INSTRUCTIONS FOR THE TASK:
Do these statements agree with the handout on β-reduction? For each one, reply yes or no and quote the deciding words of the handout exactly.
1. Different types of parentheses have different meanings in the handout.
2. The function M receives a function as its input.
3. The expression can still be reduced after the last step.

READING TEXT:
In this handout, all types of parentheses ( $(), [],$ etc ) are equivalent.
\vfill
\generic{$\beta$-Reduction:}
$\beta$-reduction is a fancy name for \say{simplifying an expression.} We've already done it once above.
Let's make another function:
$$
M = \lm f . f f
$$
$M$ takes a function as an input and calls it on itself. What is $(M~I)$?
$$
(M~I) =
((\lm \tzm{b}f.f f)~\tzmr{a}I) =
(I~I) =
((\lm \tzm{d}a.a)~\tzmr{c}I) =
I
\begin{tikzpicture}[
overlay,
remember picture,
out=225,
in=315,
distance=0.5cm
]
\draw[->,gray,shorten >=5pt,shorten <=3pt]
(a.center) to (b.center);
\draw[->,gray,shorten >=5pt,shorten <=3pt]
(c.center) to (d.center);
\end{tikzpicture}
$$
We cannot reduce this any further, so we stop. Our expression is now in \textit{$\beta$-normal form}.

SOURCE MATERIAL:
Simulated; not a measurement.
{"material": "amorphous Zr₅₃Ta₃₅Y₁₂ oxide", "family": "amorphous high-κ oxides", "design": {"base": "Zr", "second": "Y", "second_percent": 12, "third": "Ta", "third_percent": 35, "fourth": null, "fourth_percent": 0, "nitrogen": 0}, "nominal_atomic_percent": {"O": 67.9, "Ta": 11.24, "Y": 3.85, "Zr": 17.01}, "method": "One cell of this glass, which learned potentials quenched from the melt and DFT then relaxed. One cell's values scatter about the glass's. Springs kept the hot anions from pairing. So fast a quench leaves more disorder than a real glass has, and the composition may really crystallise or unmix. VASP then calculated the cells in r²SCAN+rVV10 at one k-point, without spin. A cell counts as relaxed if no force is over 0.15 eV/Å. A learned potential proposes how the ions follow a strain or a field, and directions in which it slides are pinned. That can leave one cell's modulus a fifth too high. The moduli are Voigt's averages, an upper bound. Neighbours are counted within 1.32 times the cation's usual distance to its three nearest anions, and their means are over the cations. The mean bond length averages each kind of bond's median. The formation energy is from the elements' crystals and molecules, whose runs had their own cutoff and k-meshes, with no correction. The electrons' responses are plain r²SCAN's. The spectrum is of independent electrons on a finer mesh, with the empty bands raised by HSE06's shift. Tauc's line is fitted where α is 30,000 to 200,000 per cm, and no gap is given where it ends well below the cells' lowest transitions. The index is at 633 nm, from ε∞ in a finite field, with that spectrum's dispersion.", "check_against_measurements": {"summary": "Against measurements on dense films and bulk glasses of oxides and oxynitrides, this method's mean error, and its root-mean-square error in a change, were: density 1% low and 5% (45 cases); Young's modulus 18% low and 21% (29 cases); index 1% high and 3% (34 cases); dielectric constant κ 3% low and 37% (76 cases); Tauc gap 13% low and 23% (31 cases, and 1 with no value). Over amorphous materials of all sorts, they were 1% high and 2% for 50 bond lengths, and 1% high and 13% for 53 coordination numbers. No formation energy or thermal conductivity was compared.", "properties": {"density": {"bar": "met", "least_change_taken_as_resolved": "12%"}, "Young's modulus": {"bar": "missed, with an error in a change of 21% (23% among films), against a bar of 11% and 64% for predicting no change", "least_change_taken_as_resolved": "26%"}, "refractive index": {"bar": "missed, with an error in a change of 4.1% among films, against a bar of 3.5% and 19% for predicting no change", "least_change_taken_as_resolved": "7%"}, "dielectric constant κ": {"bar": "missed, with an error in a change of 37% (45% among films), against a bar of 15% and 90% for predicting no change", "least_change_taken_as_resolved": "57%"}, "Tauc gap": {"bar": "missed, with an error in a change of 23%, against a bar of 9% and 39% for predicting no change", "least_change_taken_as_resolved": "26%"}, "mean bond length": {"bar": "missed, with an error in a change of 2.7% among films, against a bar of 2% and 22% for predicting no change", "least_change_taken_as_resolved": "4%"}, "mean coordination number": {"bar": "missed, with an error in a change of 13% (15% among films), against a bar of 10% and 69% for predicting no change", "least_change_taken_as_resolved": "17%"}}}, "known_limit": "In the comparison with measurements, five of nine films with much La or Zr had a calculated κ of 1.6 to 1.8 times the measured one, though two of LaLuO₃ had a third too little. So a rise in κ that comes from adding either may not be real.", "atoms_in_the_cell": {"O": 65, "Ta": 10, "Y": 4, "Zr": 17}, "density_g_per_cm3": 6.241, "youngs_modulus_gpa": 105.86, "mean_coordination": 6.097, "mean_bond_length_angstrom": 2.104, "formation_energy_ev_per_atom": -3.472, "bulk_modulus_gpa": 83.047, "shear_modulus_gpa": 41.109, "failures": [], "structure_from_the_learned_potential": {"cubic_cell_side_angstrom": 10.847, "positions_angstrom": {"O": [[3.498, 1.493, 5.408], [9.582, 9.125, 9.718], [6.3, 7.967, 3.893], [7.123, 1.682, 9.957], [1.674, 5.899, 7.891], [0.572, 7.08, 10.177], [5.403, 6.59, 0.166], [1.804, 1.813, 7.243], [0.901, 10.836, 9.026], [4.832, 3.286, 0.842], [9.992, 4.715, 9.299], [5.202, 2.849, 8.953], [5.377, 0.617, 7.603], [8.832, 6.588, 2.33], [3.981, 8.438, 0.973], [9.135, 8.973, 6.801], [3.092, 2.622, 2.865], [10.73, 0.739, 2.491], [8.467, 4.375, 5.187], [7.067, 4.775, 10.057], [8.02, 0.193, 8.051], [8.16, 10.192, 4.358], [0.436, 9.258, 4.588], [1.197, 9.3, 0.504], [0.174, 4.075, 6.533], [9.539, 9.297, 2.378], [4.513, 6.41, 8.38], [6.998, 8.047, 1.48], [8.728, 4.321, 1.108], [1.341, 7.568, 2.399], [1.695, 1.572, 0.784], [10.243, 2.03, 10.176], [2.536, 4.528, 4.62], [5.91, 3.1, 6.642], [5.508, 4.615, 4.612], [4.457, 0.606, 1.657], [5.52, 10.216, 10.214], [2.543, 5.552, 10.641], [0.476, 3.754, 2.297], [0.136, 6.1, 4.334], [1.649, 3.478, 9.376], [3.735, 8.023, 3.735], [7.692, 0.332, 1.289], [8.27, 3.16, 8.093], [3.435, 9.35, 6.379], [0.882, 8.507, 7.635], [3.414, 3.922, 7.002], [1.829, 7.271, 5.702], [7.053, 5.709, 7.118], [7.545, 1.463, 5.984], [1.013, 2.186, 4.587], [3.294, 1.271, 9.512], [9.566, 6.581, 7.3], [10.317, 0.58, 6.085], [6.211, 5.406, 2.228], [2.959, 8.324, 9.395], [8.418, 2.504, 3.395], [3.556, 5.839, 2.353], [5.116, 10.387, 4.311], [4.333, 6.86, 5.898], [8.797, 7.484, 4.791], [2.272, 0.08, 3.374], [5.563, 2.271, 3.484], [6.321, 8.69, 6.476], [6.991, 8.124, 9.267]], "Ta": [[1.752, 3.355, 5.928], [4.874, 8.718, 5.223], [6.818, 1.797, 7.939], [1.232, 1.679, 9.837], [8.695, 10.708, 6.199], [0.99, 5.284, 9.434], [1.255, 2.155, 2.595], [8.179, 8.174, 3.195], [0.507, 9.034, 9.463], [4.134, 0.907, 3.482]], "Y": [[7.75, 10.224, 10.193], [1.626, 0.057, 5.681], [4.711, 4.767, 9.997], [9.571, 4.706, 3.226]], "Zr": [[7.68, 7.618, 7.468], [5.108, 7.337, 2.296], [10.647, 7.634, 5.804], [4.973, 8.29, 9.944], [2.897, 7.525, 7.432], [5.144, 5.133, 6.564], [3.881, 1.94, 7.534], [0.716, 9.576, 2.582], [7.448, 5.993, 0.78], [9.115, 4.664, 7.062], [2.251, 7.422, 0.617], [2.147, 6.409, 3.965], [8.721, 0.616, 2.817], [8.625, 3.34, 10.217], [6.96, 3.029, 4.792], [4.599, 4.084, 2.73], [4.961, 1.361, 10.695]]}}, "structure_relaxed_by_dft": {"cubic_cell_side_angstrom": 10.816, "positions_angstrom": {"O": [[3.373, 1.599, 5.427], [9.558, 9.079, 9.626], [6.293, 8.027, 3.865], [7.143, 1.628, 9.937], [1.67, 5.898, 7.856], [0.543, 7.046, 10.162], [5.356, 6.521, 0.184], [1.79, 1.791, 7.337], [0.929, 10.785, 9.007], [4.855, 3.274, 0.83], [9.969, 4.674, 9.251], [5.241, 2.767, 8.955], [5.359, 0.586, 7.505], [8.861, 6.637, 2.174], [3.966, 8.396, 0.946], [9.075, 8.876, 6.714], [3.073, 2.659, 2.856], [10.661, 0.787, 2.479], [8.486, 4.344, 5.177], [7.035, 4.75, 9.968], [7.966, 0.115, 8.03], [8.15, 10.145, 4.325], [0.374, 9.258, 4.565], [1.164, 9.28, 0.517], [0.226, 4.011, 6.559], [9.489, 9.337, 2.284], [4.521, 6.487, 8.388], [6.955, 8.065, 1.439], [8.678, 4.318, 1.072], [1.344, 7.584, 2.434], [1.679, 1.577, 0.78], [10.233, 2.017, 10.114], [2.598, 4.538, 4.69], [5.899, 3.09, 6.632], [5.549, 4.627, 4.597], [4.435, 0.575, 1.697], [5.514, 10.15, 10.145], [2.547, 5.562, 10.612], [0.459, 3.81, 2.259], [0.17, 6.038, 4.321], [1.71, 3.495, 9.39], [3.746, 8.035, 3.726], [7.544, 0.335, 1.311], [8.268, 3.093, 8.058], [3.422, 9.35, 6.378], [0.862, 8.519, 7.568], [3.444, 3.915, 7.074], [1.817, 7.317, 5.657], [7.027, 5.672, 7.105], [7.542, 1.438, 5.958], [0.96, 2.219, 4.561], [3.323, 1.247, 9.538], [9.549, 6.53, 7.267], [10.291, 0.55, 6.149], [6.241, 5.423, 2.229], [2.871, 8.323, 9.377], [8.352, 2.534, 3.335], [3.555, 5.823, 2.364], [5.065, 10.439, 4.407], [4.292, 6.855, 5.881], [8.786, 7.397, 4.662], [2.236, 0.108, 3.397], [5.528, 2.279, 3.506], [6.299, 8.624, 6.512], [7.006, 7.991, 9.347]], "Ta": [[1.807, 3.297, 5.908], [4.883, 8.712, 5.223], [6.801, 1.755, 7.915], [1.262, 1.682, 9.774], [8.66, 10.64, 6.191], [0.989, 5.274, 9.404], [1.22, 2.201, 2.575], [8.163, 8.185, 3.111], [0.531, 8.994, 9.418], [4.073, 0.942, 3.495]], "Y": [[7.741, 10.129, 10.215], [1.589, 0.002, 5.74], [4.678, 4.72, 9.928], [9.503, 4.763, 3.185]], "Zr": [[7.669, 7.55, 7.515], [5.106, 7.324, 2.285], [10.593, 7.585, 5.745], [4.938, 8.209, 9.892], [2.862, 7.54, 7.399], [5.131, 5.119, 6.516], [3.877, 1.916, 7.562], [0.704, 9.597, 2.574], [7.427, 6.003, 0.691], [9.15, 4.596, 7.048], [2.217, 7.409, 0.64], [2.177, 6.396, 3.967], [8.649, 0.64, 2.8], [8.597, 3.295, 10.181], [6.961, 3.026, 4.795], [4.647, 4.082, 2.691], [5.004, 1.297, 10.709]]}}, "run_times": ["melt and quench on the learned potential PET-MAD-S 1.6 (with VASP's single points, to correct its pressure), 6 runs (96 to 103 atoms): 3,296 to 4,362 s each on 4 vCPUs (Intel Xeon).", "r²SCAN+rVV10 relaxation in VASP, 6 runs (96 to 103 atoms): 351 to 784 s each on 16 vCPUs (AMD EPYC, Intel Xeon).", "r²SCAN response to a field in VASP, 4 runs (96 to 103 atoms): 1,296 to 3,291 s each on 16 vCPUs (AMD EPYC, Intel Xeon).", "r²SCAN+rVV10 force constants in VASP, 4 runs (96 to 103 atoms): 428 to 856 s each on 16 vCPUs (AMD EPYC, Intel Xeon).", "r²SCAN+rVV10 elastic constants in VASP, 6 runs (96 to 103 atoms): 722 to 1,225 s each on 16 vCPUs (AMD EPYC, Intel Xeon).", "HSE06 levels in VASP, 4 runs (96 to 103 atoms): 195 to 379 s each on 16 vCPUs (AMD EPYC, Intel Xeon).", "r²SCAN optical spectrum in VASP, 4 runs (96 to 103 atoms): 574 to 1,093 s each on 16 vCPUs (AMD EPYC, Intel Xeon)."]}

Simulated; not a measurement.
{"material": "amorphous Ge₃₄Te₅₀S₁₆", "family": "selector and phase-change alloys", "design": {"base": "Te", "second": "Ge", "second_percent": 34, "third": "S", "third_percent": 16, "fourth": null, "fourth_percent": 0}, "nominal_atomic_percent": {"Ge": 34.0, "S": 16.0, "Te": 50.0}, "method": "One cell of this glass, which learned potentials quenched from the melt and DFT then relaxed. One cell's values scatter about the glass's. The melts were cooled under a load, which was chosen to bring six trial glasses near their measured densities. So fast a quench leaves more disorder than a real glass has, and the composition may really crystallise or unmix. VASP then calculated the cells in r²SCAN+rVV10 at one k-point, without spin. A cell counts as relaxed if no force is over 0.15 eV/Å. A learned potential proposes how the ions follow a strain or a field, and directions in which it slides are pinned. That can leave one cell's modulus a fifth too high. The moduli are Voigt's averages, an upper bound. Neighbours are counted within 0.4 Å of the sum of their covalent radii but not across four-membered rings, and their means are over the atoms. The mean bond length averages each kind of bond's median. The formation energy is from the elements' crystals and molecules, whose runs had their own cutoff and k-meshes, with no correction. The electrons' responses are plain r²SCAN's. The spectrum is of independent electrons on a finer mesh, with the empty bands raised by HSE06's shift. Tauc's line is fitted where α is 100,000 to 400,000 per cm. The index is at 1550 nm, from that spectrum alone. The index leaves out the defects' absorption, below the Tauc gap or under 0.25 eV in r²SCAN. A nearly gapless cell's index can be a fifth from the others'.", "check_against_measurements": {"summary": "Against measurements on chalcogenide films and glasses, this method's mean error, and its root-mean-square error in a change, were: density 3% low and 4% (32 cases, and 1 with no value); Young's modulus 14% low and 20% (32 cases); index 7% high and 11% (18 cases); dielectric constant κ 4% high and 24% (8 cases, and 2 with no value); Tauc gap 22% low and 29% (27 cases). Over amorphous materials of all sorts, they were 1% high and 2% for 50 bond lengths, and 1% high and 13% for 53 coordination numbers. Between like materials the Tauc gap did no better than predicting no change. There were too few cases to judge dielectric constant κ. No formation energy or thermal conductivity was compared.", "properties": {"density": {"bar": "met", "least_change_taken_as_resolved": "10%"}, "Young's modulus": {"bar": "missed, with an error in a change of 20%, against a bar of 13% and 44% for predicting no change", "least_change_taken_as_resolved": "22%"}, "refractive index": {"bar": "missed, with an error in a change of 11%, against a bar of 3.5% and 22% for predicting no change", "least_change_taken_as_resolved": "13%"}, "mean bond length": {"bar": "missed, with an error in a change of 2.7% among films, against a bar of 2% and 22% for predicting no change", "least_change_taken_as_resolved": "4%"}, "mean coordination number": {"bar": "missed, with an error in a change of 13% (15% among films), against a bar of 10% and 69% for predicting no change", "least_change_taken_as_resolved": "17%"}}, "failed": {"Tauc gap, between like materials": "an error in a change of 29%, against a bar of 9% and 24% for predicting no change"}}, "atoms_in_the_cell": {"Ge": 34, "S": 16, "Te": 50}, "density_g_per_cm3": 4.816, "youngs_modulus_gpa": 19.792, "mean_coordination": 2.68, "mean_bond_length_angstrom": 2.559, "formation_energy_ev_per_atom": -0.012, "bulk_modulus_gpa": 16.567, "shear_modulus_gpa": 7.607, "failures": [], "structure_from_the_learned_potential": {"cubic_cell_side_angstrom": 14.679, "positions_angstrom": {"Ge": [[13.112, 9.76, 0.922], [0.98, 13.205, 6.561], [0.457, 12.506, 1.047], [0.056, 4.046, 5.547], [5.453, 8.445, 10.575], [3.778, 12.551, 13.546], [4.374, 13.134, 8.291], [5.958, 3.244, 6.59], [4.699, 9.53, 12.652], [7.546, 1.662, 3.555], [1.22, 4.951, 2.197], [7.851, 2.212, 9.21], [6.314, 14.565, 0.333], [10.775, 9.931, 3.89], [9.541, 3.807, 6.56], [12.141, 2.313, 3.817], [4.966, 10.015, 7.261], [7.349, 11.532, 3.253], [10.587, 0.074, 6.323], [12.331, 11.841, 8.825], [2.391, 6.286, 13.726], [3.566, 1.526, 9.487], [9.082, 10.858, 10.641], [11.382, 6.878, 5.273], [9.563, 2.051, 0.669], [3.437, 11.121, 5.662], [10.599, 0.329, 8.896], [2.529, 6.009, 9.883], [0.545, 6.368, 8.225], [6.56, 9.85, 0.567], [5.958, 9.524, 3.921], [10.437, 7.064, 12.785], [8.402, 0.379, 12.242], [1.22, 1.345, 2.377]], "S": [[8.292, 11.018, 1.308], [14.487, 4.222, 7.73], [0.403, 10.4, 1.795], [10.406, 10.7, 8.735], [4.345, 0.011, 13.973], [4.697, 11.694, 11.744], [1.246, 11.012, 5.824], [10.153, 2.506, 9.397], [5.982, 11.613, 8.462], [11.542, 10.976, 2.016], [5.22, 0.048, 9.55], [7.02, 9.324, 13.192], [10.709, 5.836, 7.083], [3.739, 9.868, 3.867], [11.567, 2.209, 6.089], [7.793, 13.488, 13.733]], "Te": [[0.042, 1.498, 4.786], [6.03, 13.792, 2.854], [2.217, 13.639, 2.558], [12.98, 5.156, 3.959], [9.803, 6.318, 10.373], [4.957, 5.96, 13.755], [8.562, 4.355, 3.838], [5.84, 4.638, 4.406], [12.576, 9.186, 5.615], [10.691, 4.393, 1.11], [12.741, 12.834, 6.417], [3.448, 8.78, 8.907], [4.061, 13.674, 5.756], [13.953, 1.437, 0.611], [0.936, 4.088, 13.783], [13.001, 10.399, 13.06], [7.86, 8.609, 9.537], [3.194, 2.976, 2.247], [3.474, 2.841, 7.243], [10.308, 9.711, 13.072], [1.136, 7.524, 5.93], [6.805, 8.614, 6.153], [7.23, 4.751, 8.256], [9.303, 11.852, 4.905], [9.533, 7.625, 3.58], [7.012, 2.579, 11.842], [12.429, 13.887, 10.461], [1.629, 7.76, 11.747], [12.874, 13.728, 1.515], [8.446, 13.846, 9.933], [14.229, 10.173, 9.452], [8.8, 5.924, 14.501], [12.783, 7.24, 1.146], [6.926, 2.442, 0.656], [1.879, 12.555, 9.18], [1.199, 3.78, 11.015], [5.498, 5.872, 11.048], [10.649, 1.366, 13.09], [6.272, 7.765, 2.092], [4.184, 10.966, 0.868], [2.288, 5.256, 4.751], [4.005, 2.812, 11.668], [2.309, 7.23, 1.431], [1.161, 12.592, 13.208], [12.364, 4.991, 10.4], [12.848, 6.243, 13.095], [7.508, 1.112, 6.353], [12.979, 7.581, 9.039], [1.174, 0.543, 9.74], [9.842, 0.427, 2.705]]}}, "structure_relaxed_by_dft": {"cubic_cell_side_angstrom": 14.779, "positions_angstrom": {"Ge": [[13.106, 9.918, 0.918], [0.994, 13.368, 6.466], [0.453, 12.57, 1.112], [0.143, 4.235, 5.453], [5.485, 8.403, 10.641], [3.771, 12.586, 13.622], [4.371, 13.232, 8.346], [5.937, 3.359, 6.679], [4.642, 9.581, 12.679], [7.754, 1.823, 3.625], [1.135, 4.811, 2.162], [8.073, 2.352, 9.215], [6.374, 14.525, 0.245], [10.901, 10.108, 3.957], [9.676, 3.975, 6.598], [12.199, 2.561, 3.747], [4.948, 10.044, 7.32], [7.387, 11.559, 3.256], [10.777, 0.218, 6.298], [12.455, 11.895, 8.945], [2.218, 6.307, 13.968], [3.627, 1.551, 9.579], [9.113, 10.896, 10.697], [11.53, 7.032, 5.243], [9.735, 1.889, 0.584], [3.459, 11.187, 5.709], [10.786, 0.388, 8.915], [2.33, 6.017, 10.072], [0.485, 6.4, 8.266], [6.56, 9.854, 0.534], [5.998, 9.554, 3.94], [10.436, 7.06, 12.792], [8.532, 0.209, 12.204], [1.325, 1.306, 2.471]], "S": [[8.311, 11.0, 1.308], [14.437, 4.361, 7.633], [0.332, 10.449, 1.799], [10.555, 10.708, 8.85], [4.338, 14.727, 14.1], [4.674, 11.775, 11.789], [1.256, 11.121, 5.869], [10.346, 2.582, 9.445], [5.844, 11.585, 8.694], [11.576, 11.164, 2.056], [5.243, 0.02, 9.651], [6.982, 9.368, 13.237], [10.734, 6.021, 7.037], [3.776, 9.925, 3.918], [11.65, 2.412, 6.035], [7.735, 13.423, 13.633]], "Te": [[14.738, 1.659, 4.753], [6.098, 13.807, 2.782], [2.165, 13.638, 2.745], [13.267, 5.489, 3.841], [9.961, 6.392, 10.3], [4.806, 5.919, 13.85], [8.7, 4.442, 3.891], [5.975, 4.779, 4.498], [12.683, 9.359, 5.694], [10.777, 4.283, 1.009], [12.885, 12.963, 6.525], [3.509, 8.616, 8.905], [4.331, 13.683, 5.759], [14.322, 1.338, 0.529], [0.647, 4.246, 14.328], [12.95, 10.524, 13.147], [7.929, 8.584, 9.602], [3.267, 2.973, 2.498], [3.461, 2.824, 7.318], [10.275, 9.719, 13.167], [1.335, 7.626, 6.105], [6.903, 8.76, 6.218], [7.236, 4.817, 8.394], [9.341, 11.98, 4.936], [9.631, 7.85, 3.611], [7.179, 2.419, 11.79], [12.581, 13.989, 10.529], [1.449, 7.724, 11.912], [13.022, 13.874, 1.543], [8.629, 13.898, 9.845], [14.398, 10.301, 9.567], [8.866, 5.845, 14.569], [12.713, 7.395, 1.072], [7.082, 2.301, 0.504], [1.814, 12.832, 9.136], [1.33, 3.734, 11.113], [5.268, 5.775, 11.123], [10.845, 0.813, 13.237], [6.221, 7.78, 2.078], [4.174, 10.936, 0.795], [2.475, 5.38, 4.98], [3.858, 2.788, 11.834], [2.189, 7.173, 1.611], [1.141, 12.655, 13.354], [12.485, 4.945, 10.455], [12.873, 6.33, 13.174], [7.53, 1.228, 6.421], [13.16, 7.632, 9.309], [1.15, 0.795, 9.725], [10.015, 0.494, 2.812]]}}, "run_times": ["melt and quench on a learned NEP in LAMMPS, and an anneal on PET-MAD-S 1.6, 6 runs (100 atoms): 845 to 1,096 s each on 4 vCPUs (AMD EPYC).", "r²SCAN+rVV10 relaxation in VASP, 6 runs (100 atoms): 589 to 1,373 s each on 16 vCPUs (AMD EPYC).", "r²SCAN response to a field in VASP, 4 runs (100 atoms): 1,687 to 5,122 s each on 16 vCPUs (AMD EPYC, Intel Xeon).", "r²SCAN+rVV10 force constants in VASP, 4 runs (100 atoms): 483 to 749 s each on 16 vCPUs (AMD EPYC, Intel Xeon).", "r²SCAN+rVV10 elastic constants in VASP, 6 runs (100 atoms): 677 to 1,583 s each on 16 vCPUs (AMD EPYC, Intel Xeon).", "HSE06 levels in VASP, 4 runs (100 atoms): 136 to 255 s each on 16 vCPUs (AMD EPYC).", "r²SCAN optical spectrum in VASP, 4 runs (100 atoms): 553 to 1,077 s each on 16 vCPUs (AMD EPYC)."]}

RESPONSE FOR THIS EXERCISE:
1. No: "all types of parentheses ( $(), [],$ etc ) are equivalent"
2. Yes: "takes a function as an input and calls it on itself"
3. No: "We cannot reduce this any further, so we stop."